Reputation: 3011
I have millions of xml files. The name of the xml file follows this pattern:
ABC_20180912_12345.xml
ABC_20180412_98765.xml
ABC_20180412_45678.xml
From this I want to copy files to a different folder based on the name it has after the underscore. To identify the files, I have a list which I have saved in a csv file which provides me with the required names. An example:
vcfile="/home/mycomp/Documents/wd/vehicles.csv"
vcpvr=`cat $vcfile`
echo $vcpvr provides me with this list:
2894 4249 5464
I am able to loop through the xmlfiles in the folder, open each file and grep to see if the file contains the string and if it is, the move the files to a new location. This is working.
The complete code:
#filesToExtract is the interim folder
fold="/home/mycomp/filesToExtract";
query=$fold/*.xml
vcfile="/home/mycomp/Documents/wd/vehicles.csv"
vcpvr=`cat $vcfile`
#xmlfiles - keep all tar.gz files here
cd ~/xmlfiles/
COUNTER=1
for f in *.tar.gz
do
echo " $COUNTER "
tar zxf "$f" -C ~/filesToExtract
for k in $query
do
file $k | if grep -q "$vcpvr"
then
mv $k ~/xmlToWork/
fi
done
#xmltowork is the final folder
#rm -r ~/filesToExtract/*.xml
COUNTER=$((COUNTER + 1))
done
But since this looks for the string inside the file, instead of filename, it takes longer to process millions of files.

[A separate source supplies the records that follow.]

First-principles data

DFT-LDA run on Ge2Si in I-4m2, +1% biaxial strain in the (110) plane finished: strain energy = 1.926 meV/atom, average in-plane normal stress (+ tensile, − compressive) = 1.417 GPa
rigid-ion Morse (force field) run on ordered Sr0.5Ca0.5O in P-6m2, +2% uniaxial strain along [1-100] finished: strain energy = 2.050 meV/atom, σ (uniaxial, tension positive) = 2.182 GPa
PET-OMAD-S+D3(BJ) (machine-learned potential) run on Cs2LiInCl6 in R-3m, -0.8% biaxial strain in the (0001) plane finished: strain energy = 0.532 meV/atom, average in-plane normal stress (+ tensile, − compressive) = -0.424 GPa
PET-OMAD-S+D3(BJ) (machine-learned potential) run on ordered ScGa0.5Al0.5S3 in R3, +1% uniaxial strain along [0001] finished: strain energy = 0.515 meV/atom, σ (uniaxial, tension positive) = 0.862 GPa
DFT (PBEsol) run on ordered PbZr0.5Ti0.5O3 in Pmm2, -4.5% uniaxial strain along [010], other dimensions held finished: strain energy = 23.69 meV/atom, σ (uniaxial, tension positive) = -12.37 GPa
SevenNet-l3i5 (machine-learned potential) run on Fe2BiTiO6 in R3, +3% biaxial strain in the (0001) plane finished: strain energy = 16.94 meV/atom, average in-plane normal stress (+ tensile, − compressive) = 7.446 GPa
SevenNet-l3i5 (machine-learned potential) run on W2Re in Fmmm, +2% biaxial strain in the (001) plane finished: strain energy = 18.84 meV/atom, average in-plane normal stress (+ tensile, − compressive) = 9.013 GPa
MACE-MPA-0 (machine-learned potential) run on vanadium monoxide (VO) in I4/mmm, +3.6% shear strain between [110] and [001] finished: strain energy = 2.367 meV/atom, τ_shear = 1.975 GPa
SCAN run on Pb8S6SeTe in R-3m, -0.5% uniaxial strain along [0001] finished: strain energy = 0.113 meV/atom, σ (uniaxial, tension positive) = -0.259 GPa
DFT (r2SCAN) run on ordered Si0.125Ge0.875 in Pmm2, +2.25% shear strain between [100] and [010] finished: strain energy = 1.431 meV/atom, τ_shear = 0.961 GPa
MACE-MPA-0 (machine-learned potential) run on MoSi3C4 in Cm, -3% uniaxial strain along [001], other dimensions held finished: strain energy = 10.46 meV/atom, σ (uniaxial, tension positive) = -10.30 GPa
SevenNet-l3i5 (machine-learned potential) run on ordered Ga0.75Al0.25N in Pm, -3% biaxial strain in the (001) plane finished: strain energy = 23.41 meV/atom, average in-plane normal stress (+ tensile, − compressive) = -11.23 GPa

Calculated properties

When α-Ge₃N₄ is calculated with B3PW91, the theoretical widest DOS gap near the Fermi level EF is 4.121 eV and the theoretical ε(lowest unoccupied) − ε(highest occupied) is 4.121 eV.
We ran HSE06 on Si substituting for C (5-fold site) in CsNaC2 (Pbcm) (1 in 16) and found that its theoretical widest DOS gap near the Fermi level EF is 3.464 eV and its theoretical ε(lowest unoccupied) − ε(highest occupied) is 3.464 eV.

When CdHgSSe (R3m) is calculated with HSE, the calculated smallest direct gap is 0.784 eV. We ran LDA on Sn3S4Se2 (P3m1) and found that its mean electron effective mass is 0.27 m_e. We ran PBE+rVV10L on HfZr2N3 (P-3m1) and found that its density of states within about 0.2 eV of the Fermi level is 0.305 states/eV per atom. We ran PET-OMat-S+D3(BJ) (machine-learned potential) on PbGeAs2 (R3m) and found that its volume is 30.2 Å³/atom.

Simulation summary

Pa3AsN4 (Cmcm), temperature: 1600 | PET-MAD corrected by r2SCAN, by classical dynamics | average linear CTE (300–1600 K, MD with a DFT-corrected MLIP) 9.0 ×10⁻⁶ K⁻¹
BaLa2Rh (R3m) | DFT (r2SCAN) (remark: the magnetic order is undecided) | magnetic moment 0.03 μB/atom
NaY4GaS4(001) (I4/m) | DFT-PBEsol | surface formation energy 0.58 J/m^2
Ti6Pd7Al16 (I4mm) | DFT (r2SCAN) | E_f -0.66 eV/atom
NaNiVO4 (Imma) | DFT (r2SCAN) | average volume per atom 10.7 A^3/atom
La8CuTe7 (Fm-3m) | r2SCAN+rVV10 | bulk modulus B0 58 GPa
HfZr2N (Cmc2_1) | DFT (r2SCAN) | average volume per atom 17.9 A^3/atom
ordered In0.5Ga0.25Al0.25P (P222_1), Si atom occupying a P lattice site (SiP) | the study of a defect (r2SCAN+rVV10, along one configuration coordinate) | defect electron-phonon coupling strength (Huang-Rhys S) 3.4 | room-temperature linewidth of the acceptor emission band 0.20 eV
GaAlS3 (Cc) | r2SCAN+rVV10 | density 2.99 g/cc | E_compound − E_competing phases 15 meV/atom | E_coh 4.23 eV/atom
ordered InSb0.25As0.75(011) (P2_1/m) | r2SCAN+rVV10 | surface formation energy 0.59 J/m^2
HgCl2 (P42/mnm) | r2SCAN+rVV10 | CBM effective mass 0.35 m_e
Ca2MgMoO6(01-12) (R3) | DFT (r2SCAN) | surface formation energy 1.21 J/m^2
Computed values

Formula & Symmetry & System & Method & Remark & Result & measured \\
\hline
Sr2MnTeO6 & No. 87 & (100) facet, 11.2-Å-thick slab & DFT-PBEsol & not the ground state & ionization energy 4.69 eV & - \\
ilmenite NiTiO3 & No. 148 & - & DFT (r2SCAN) & not the ground state & maximum spin magnetic moment on a single atom 1.656 Bohr magnetons & ordered moment = 2.25 μB (powder, for Ni, neutron diffraction) \\
MnCoTe2 & P-4m2 & - & hybrid DFT (HSE06) & doubtful & computed E_gap 0.25 eV & - \\
rutile (TiO2) & - & (001) facet, 7.4-Å-thick slab & SevenNet-l3i5 (machine-learned potential) & - & surface energy 1.51 J/m^2 & TiO2 (rutile, P42/mnm): mean surface energy = 2.2 J/m² (calorimetry) \\
Zr2Ni2Sn & No. 136 & - & DFT-PBEsol & - & density of states within about 0.4 eV of the Fermi energy 0.564 states/eV per atom & - \\
Mg2Pt5AsP & No. 99 & - & LAK & doubtful: the cell and its end members may not have kept one structure & formation energy referenced to the P4/mmm phases of Mg2Pt5P2 and Mg2Pt5As2 4.721 meV atom⁻¹ & - \\
NaLiO2 & P63/mmc & (11-20) surface, 8.2 Å film & DFT-PBEsol & - & conduction band minimum below the vacuum level 2.07 eV & - \\
ordered Cd0.5Hg0.5Te & No. 6 & Al_Hg center (site 1 of 3), 1 in every 6 substituted & DFT (r2SCAN) & - & unit-cell parameter a 8.038 Å; unit-cell edge length b 4.669 Å; c 11.30 Å; ⟨d⟩ from the doped site to its 4 NNs 2.688 Å; ΔV_atom/V_atom -0.084 % & - \\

Instead, I want to look for the string in the filename and if it is there, move the files. This is what I have tried:
target="/home/mycomp/xmlToWork"
for k in $query
do
if [[ $k =~ "$vcpvr" ]]; then
cp -v $k $target
fi
done
But this gives me an error tarextract.sh: 12: tarextract.sh: [[: not found
Upvotes: 1
Views: 335
Reputation: 3816
This will work just fine, although I was hesitant to suggest as it will be a slower approach as it involve iteration, but certainly faster than looking into the files.
nn=($(cat vehicles.csv));for x in "${nn[@]}";do ls *.xml|grep "$x"|xargs -I '{}' mv {} folder/;done
multiline version of the same will be:
nn=($(cat test.csv))
for x in "${nn[@]}"
do
ls *.xml|grep "$x"|xargs -I '{}' mv {} /home/inderss/dumps/
done
Upvotes: 1